I started an emergency checklist,

if you want to go over it with me.

Okay, you are aware of the fact

that I'm drunk right now, right?

Yeah.

We can do this later.

By the way, I asked Lev

if he's a terrorist.

What?

We're in the clear.

What do you mean you asked him?

I caught him off guard and

carefully gauged his reaction.

James, you're a f***ing idiot.

Hey.

Okay, all right.

Uh, we're going to

go back in there,

and you are going to ask

me the exact same thing

in front of him.

Laura, trust me.

You don't have to worry about Lev.

Either we're going

to do this my way

or I am calling the authorities.

With what?

Your Bat Phone?

Don't test me.

- That was good.

- Laura.

Now I'm kind of

worked a little bit.

Laura.

Yes?

Are you a terrorist?

No. Can you pass the rolls?

Anyone here? Anyone engage any

illegal or treasonous activity?

Dude, what the f*** are

you talking about?

I have to ask.

It's for insurance.

Anyway...

Good. Could you pass the wine?

God, James, you've

become so paranoid.

We found out today that the

cops got run out of town.

What does that mean?

It means that we should talk

about ways to secure the house.

Oh, I can build a security system.

You guys got a baby monitor or a

cell phone or remote control?

Mm-hmm.

Shouldn't be a problem then.

We should also talk

about rationing.

Yawn!

- He's kind of right, Lily.

- Come on, you guys.

This is the first time we've

all been together in what?

Like eight years?

I propose we table all serious

apocalypse talk until tomorrow.

All in favour?

Aye.

Anyone else?

All in favour?

Aye.

All opposed?

Nay.

Nay.

Lame. Lev?

Nay.

You're dead to me.

Becky, what say you?

Um, I don't care.

That's an abstention.

Four to three.

Victory.
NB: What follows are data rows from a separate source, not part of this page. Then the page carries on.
Simulation summary

Mg3AuZn8 (Cm), neutral zinc-on-magnesium antisite (next to 1 Au, 3 Mg and 12 Zn), 36-atom cell, from the pure elements
functional: hybrid DFT (HSE06)
remark: doubtful: it includes the strain energy of another functional's geometry
formation enthalpy: 0.54 eV

MoRu2Ni (Imm2)
functional: DFT-PBEsol
remark: without LO-TO splitting
ω_max(Γ): 254 cm^-1

PdHgRh2O6 (Cmmm), substitutional sulfur on the oxygen site (2-fold site), 1 in 18
functional: DFT-PBEsol
ΔE_sub: 1.30 eV

Pb3Sn3SeTe5 (P2/m), substitutional bismuth on the lead site (next to 6 Te), 1 in 6
functional: LAK
remark: doubtful: it includes the strain energy of another functional's geometry
ΔE_sub: 1.51 eV

lanthanum(III) tungstate (C2/c), substitutional platinum on the tungsten site (4-fold site), 1 in 6
functional: DFT (r2SCAN)
remark: doubtful
calculated largest energy gap near the Fermi level: 1.456 eV

BaSrSb2O7 (Amm2)
functional: MACE-MPA-0 (machine-learned potential)
formation enthalpy: -2.15 eV per atom

IrPt2Ni9 (P4/mmm)
functional: GAM
N(E) within ~0.4 eV of EF: 1.365 states/eV per atom
spin polarisation in the vicinity of the Fermi level: -64.84 %
highest spin moment of any atom: 0.960 Bohr magnetons

C14 HfFe2
functional: MACE-MPA-0 (machine-learned potential)
formation enthalpy: -0.33 eV per atom

BaCaCdAs2 (Cmc21), substitutional potassium on the barium site, 1 in 6
functional: vdW-DF-C09
calculated largest energy gap near the Fermi level: 0.707 eV
calculated E_gap (HOMO-LUMO): 0.000 eV

SrCuSeF (100) surface (P4/nmm), 4.0 Å film
functional: DFT-PBEsol
ionisation energy: 3.80 eV

CdZnO2 (100) surface (Pna21), 14.7 Å film
functional: DFT-PBEsol
surface energy per unit area: 0.86 J/m^2

Rh7Pt (Fm-3m), Pd substituting for Pt, 1 in 4
functional: hybrid DFT (HSE06)
ΔE_sub: 0.49 eV

Au3Ag2Zn2 (001) surface (C2/m), 18.9 Å film
functional: hybrid DFT (HSE06)
calculated band gap Eg: 0.00 eV

germanium phosphide (R3m)
functional: DFT-PBEsol
N(E) within ~0.2 eV of EF: 0.053 states/eV per atom

Mg2BiVO6 (Cmcm), Se substituting for O (4-fold site), 1 in 24
functional: r2SCAN+D3(BJ)
ΔE_sub: 4.25 eV

SrZnF4 (C2/c), substitutional potassium on the strontium site, 1 in 4
functional: DFT-PBEsol
total magnetic moment per cell: 1 Bohr magnetons
highest spin moment of any atom: 0.071 Bohr magnetons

Mandatory

libations and celebration.

Cheers.

- To democracy.

- To democracy.

All right, and onto the

next order of business,

I propose that we all

go around the table

and everybody say the one thing

they will miss the most

about the old world.

Benji, you start.

Hmm.

I don't know.

I got nothing.

Seriously?

You're ruining the game and

we haven't even started.

I know what Benji will miss.

What?

Starbucks.

Oh, sh*t.

Oh, f***.

Starbucks?

Yes.

I'm guilty of that.

What a hypocrite.

Laura, what about you?

I will miss history.

What kind of bullshit

answer is that?

Boring.

All right. Every Fourth of

July I go to Mount Vernon

to re-enact the Revolutionary War.

It is one of the

highlights of my year,

and I'm allowed to miss it.

Don't judge me.

What happens at these

re-enactments?

Well, I play George Washington.

You play an old, dead white dude?

Who led the American Revolution.

No big deal.

Just the most coveted role,

which I have won

five years running.

Forensics? Hollah!

Oh! Ready?

Rhetoric!

Rhetoric!

One, two, three.

We're a set. What?

A set. What?

Count it out.

One.

Two.

Three. Mathletes.

What?

You're still really,

really good at that.

Okay, I'm going to miss YouTube,

because now there's, like, zero

chance I'll ever be famous.

That's probably a good thing.

Well, I was planning

on getting famous

for my talent, not for

f***ing married senators.

Whoo! Senator, singular.

And I got 20 million

hits, so suck it.

Literally.

Jesus.

Whoa.

I'm really going to miss NASA.

You got a secret plan

to be an astronaut?

No, James, but that doesn't

mean I wasn't inspired by it.

No, I know what you're

really going to miss.

Oh, yeah?

Please enlighten me.

Cuteoverload.com.

You're on it every day watching

kittens wrestle with puppies.

That sounds very dangerous.

Why would they do that?

You know me so well.

Becky, what about you?

Um, I guess if I had to pick

one thing, it would be...

volunteering.

What?

What'd I say?

I love it.

Are you f***ing serious?

To volunteering.

- To volunteering.

What's your name, little lady?

Hannah.

Can I help you?

We're with the National Guard

Regional Support Group.

We're here to gather information

on who's in the area,

see what resources are needed.

How did you get past the gate?

Good-looking horses.

They look a lot like

our neighbour's.

Our Humvee busted so

we borrowed them.

Kyle here nearly got thrown off.

Tried to ride it like I seen

in the movies, but it spooked.

You asked before

taking them, right?

That's what borrowing

mean, don't it?

It's a really nice

setup you have here.

Definitely better than the other

houses we visited so far.

You know, this would be a good

place for us to set up base.

Canvas the area.

I mean, we're fine to

crash on the couch.

Whatever's available.

They're just trying to help.

They need information

to allocate resources.

Right. That's why they need

my social security number.

I'm with Benji.

F*** the Man.

And what are you guys going to do?

Hide?

They have guns.

They're supposed to

have guns, Lily.

They're soldiers.

I don't know, man.

They really creep me out.

We have a gun.

Jesus Christ.

Why do you have that?

Lev?

I found it.

It's loaded.

F***ing A.

I can't believe you brought

a loaded gun into my house.

I'm sorry.

Look, I don't think we

have any other choice

but to cooperate with these guys.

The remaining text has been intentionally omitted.